2) If the couple has come up with a special hashtag for their big day – use it! It allows everyone at the wedding (more importantly, the bride and groom) to view all of the shameless wedding selfies from their guests as well as the different perspectives. Please do not make your own outrageous and long hashtag because with all of the hustle and bustle of running a wedding, the bride and groom are most likely not going to see it. #saveyouroutragoueshashtagsforyourfoodpictures
Photo Credit: Amy Rizzuto Photography
3) Don’t be the unofficial “fauxtographer” for the event. Every social media fauxtographer wants the “perfect shot” of the happy couple on their big day – in hopes of generating the most likes or comments. But please keep in mind that this is the reason why they hired a professional photographer. There is nothing worse than your friend standing in the middle of what would have been the perfect photo. Not to mention, your flash may ruin the lighting for the actual photographer. See example below. Don’t worry, if something funny happens, the HIRED photographer will capture it.

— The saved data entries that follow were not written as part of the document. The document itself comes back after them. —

Relaxed structures: Ba2HfMoO6

In Ba2HfMoO6, every Ba atom was replaced by Ca or Sr. Each began in the structure of Ba2HfMoO6, and the atoms and the lattice relaxed within its symmetry.

Ba2HfMoO6 (Fm-3m), relaxed in PBEsol (VASP):
{"group": "Fm-3m", "cell": {"a": 8.154}, "sites": [["Ba", "8c", 0.25, 0.25, 0.25], ["Hf", "4a", 0, 0, 0], ["Mo", "4b", 0, 0, 0.5], ["O", "24e", 0, 0, 0.2544]]}

Ba2HfMoO6 (Fm-3m), relaxed in rMS-RPBEl (VASP):
{"group": "Fm-3m", "cell": {"a": 8.25}, "sites": [["Ba", "8c", 0.25, 0.25, 0.25], ["Hf", "4a", 0, 0, 0], ["Mo", "4b", 0, 0, 0.5], ["O", "24e", 0, 0, 0.2538]]}

Ba2HfMoO6 (Fm-3m), relaxed in LDA (SIESTA):
{"group": "Fm-3m", "cell": {"a": 8.104}, "sites": [["Ba", "8c", 0.25, 0.25, 0.25], ["Hf", "4a", 0, 0, 0], ["Mo", "4b", 0, 0, 0.5], ["O", "24e", 0, 0, 0.2543]]}

Ca2HfMoO6 (Fm-3m), unstable to distortion according to a learned potential, relaxed in PBEsol (VASP):
{"group": "Fm-3m", "cell": {"a": 7.973}, "sites": [["Ca", "8c", 0.25, 0.25, 0.25], ["Hf", "4a", 0, 0, 0], ["Mo", "4b", 0, 0, 0.5], ["O", "24e", 0, 0, 0.2545]]}

Ca2HfMoO6 (Fm-3m), unstable to distortion according to a learned potential, relaxed in rMS-RPBEl (VASP):
{"group": "Fm-3m", "cell": {"a": 8.061}, "sites": [["Ca", "8c", 0.25, 0.25, 0.25], ["Hf", "4a", 0, 0, 0], ["Mo", "4b", 0, 0, 0.5], ["O", "24e", 0, 0, 0.2539]]}

Ca2HfMoO6 (Fm-3m), unstable to distortion according to a learned potential, relaxed in LDA (SIESTA):
{"group": "Fm-3m", "cell": {"a": 7.912}, "sites": [["Ca", "8c", 0.25, 0.25, 0.25], ["Hf", "4a", 0, 0, 0], ["Mo", "4b", 0, 0, 0.5], ["O", "24e", 0, 0, 0.2543]]}

Sr2HfMoO6 (Fm-3m), unstable to distortion according to a learned potential, relaxed in r2SCAN (VASP):
{"group": "Fm-3m", "cell": {"a": 8.082}, "sites": [["Hf", "4a", 0, 0, 0], ["Mo", "4b", 0, 0, 0.5], ["O", "24e", 0, 0, 0.2537], ["Sr", "8c", 0.25, 0.25, 0.25]]}

Sr2HfMoO6 (Fm-3m), unstable to distortion according to a learned potential, relaxed in PBEsol (VASP):
{"group": "Fm-3m", "cell": {"a": 8.047}, "sites": [["Hf", "4a", 0, 0, 0], ["Mo", "4b", 0, 0, 0.5], ["O", "24e", 0, 0, 0.2543], ["Sr", "8c", 0.25, 0.25, 0.25]]}

Sr2HfMoO6 (Fm-3m), unstable to distortion according to a learned potential, relaxed in rMS-RPBEl (VASP):
{"group": "Fm-3m", "cell": {"a": 8.142}, "sites": [["Hf", "4a", 0, 0, 0], ["Mo", "4b", 0, 0, 0.5], ["O", "24e", 0, 0, 0.2538], ["Sr", "8c", 0.25, 0.25, 0.25]]}

Sr2HfMoO6 (Fm-3m), unstable to distortion according to a learned potential, relaxed in LDA (SIESTA):
{"group": "Fm-3m", "cell": {"a": 7.985}, "sites": [["Hf", "4a", 0, 0, 0], ["Mo", "4b", 0, 0, 0.5], ["O", "24e", 0, 0, 0.2542], ["Sr", "8c", 0.25, 0.25, 0.25]]}

Sr2HfMoO6 (Fm-3m), held on the lattice of Ba2HfMoO6, spin-polarized, relaxed in r2SCAN (VASP):
{"group": "Fm-3m", "cell": {"a": 8.205}, "sites": [["Hf", "4a", 0, 0, 0], ["Mo", "4b", 0, 0, 0.5], ["O", "24e", 0, 0, 0.2522], ["Sr", "8c", 0.25, 0.25, 0.25]]}

Sr2HfMoO6 (Fm-3m), held on the lattice of Ba2HfMoO6, spin-polarized, relaxed in PBEsol (VASP) (doubtful):
{"group": "Fm-3m", "cell": {"a": 8.154}, "sites": [["Hf", "4a", 0, 0, 0], ["Mo", "4b", 0, 0, 0.5], ["O", "24e", 0, 0, 0.2538], ["Sr", "8c", 0.25, 0.25, 0.25]]}

Sr2HfMoO6 (Fm-3m), held on the lattice of Ba2HfMoO6, spin-polarized, relaxed in rMS-RPBEl (VASP):
{"group": "Fm-3m", "cell": {"a": 8.25}, "sites": [["Hf", "4a", 0, 0, 0], ["Mo", "4b", 0, 0, 0.5], ["O", "24e", 0, 0, 0.2523], ["Sr", "8c", 0.25, 0.25, 0.25]]}

Sr2HfMoO6 (Fm-3m), held on the lattice of Ba2HfMoO6, spin-polarized, relaxed in LDA (SIESTA) (doubtful):
{"group": "Fm-3m", "cell": {"a": 8.104}, "sites": [["Hf", "4a", 0, 0, 0], ["Mo", "4b", 0, 0, 0.5], ["O", "24e", 0, 0, 0.2542], ["Sr", "8c", 0.25, 0.25, 0.25]]}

Photo credit: Corey Ann Photography
4) Try not to post every. Single. Detail. A photo or two from the actual day isn’t going to hurt anybody but I’m sure if you start tweeting/instagraming every second of the wedding, it takes away from the beauty of it. Not to mention, I’m sure the bride would like to be the one to reveal the details her big day to her friends that were not able to attend.
5) Just enjoy the wedding! Don’t worry about how many likes you’re getting or who comments on what photo. Be in the moment and enjoy the activities that were planned with you in mind. As previously mentioned, they hired someone to capture all the memories on film so don’t feel obligated to take it upon yourself.
Following these simple rules allows everyone to be relish the wedding, enjoy the company around them and become disconnected from the world for a few hours (this is a good thing). Trust me, Facebook, Instagram, Twitter, etc. will all be there for your social media addiction once the event is over. Here’s my bottom line – if majority of guests lived by these simple rules then less brides will opt for Unplugged Weddings (meaning NO social media activity whatsoever- some even require that you turn your phone and camera off). I know some of you cringe at the thought of this!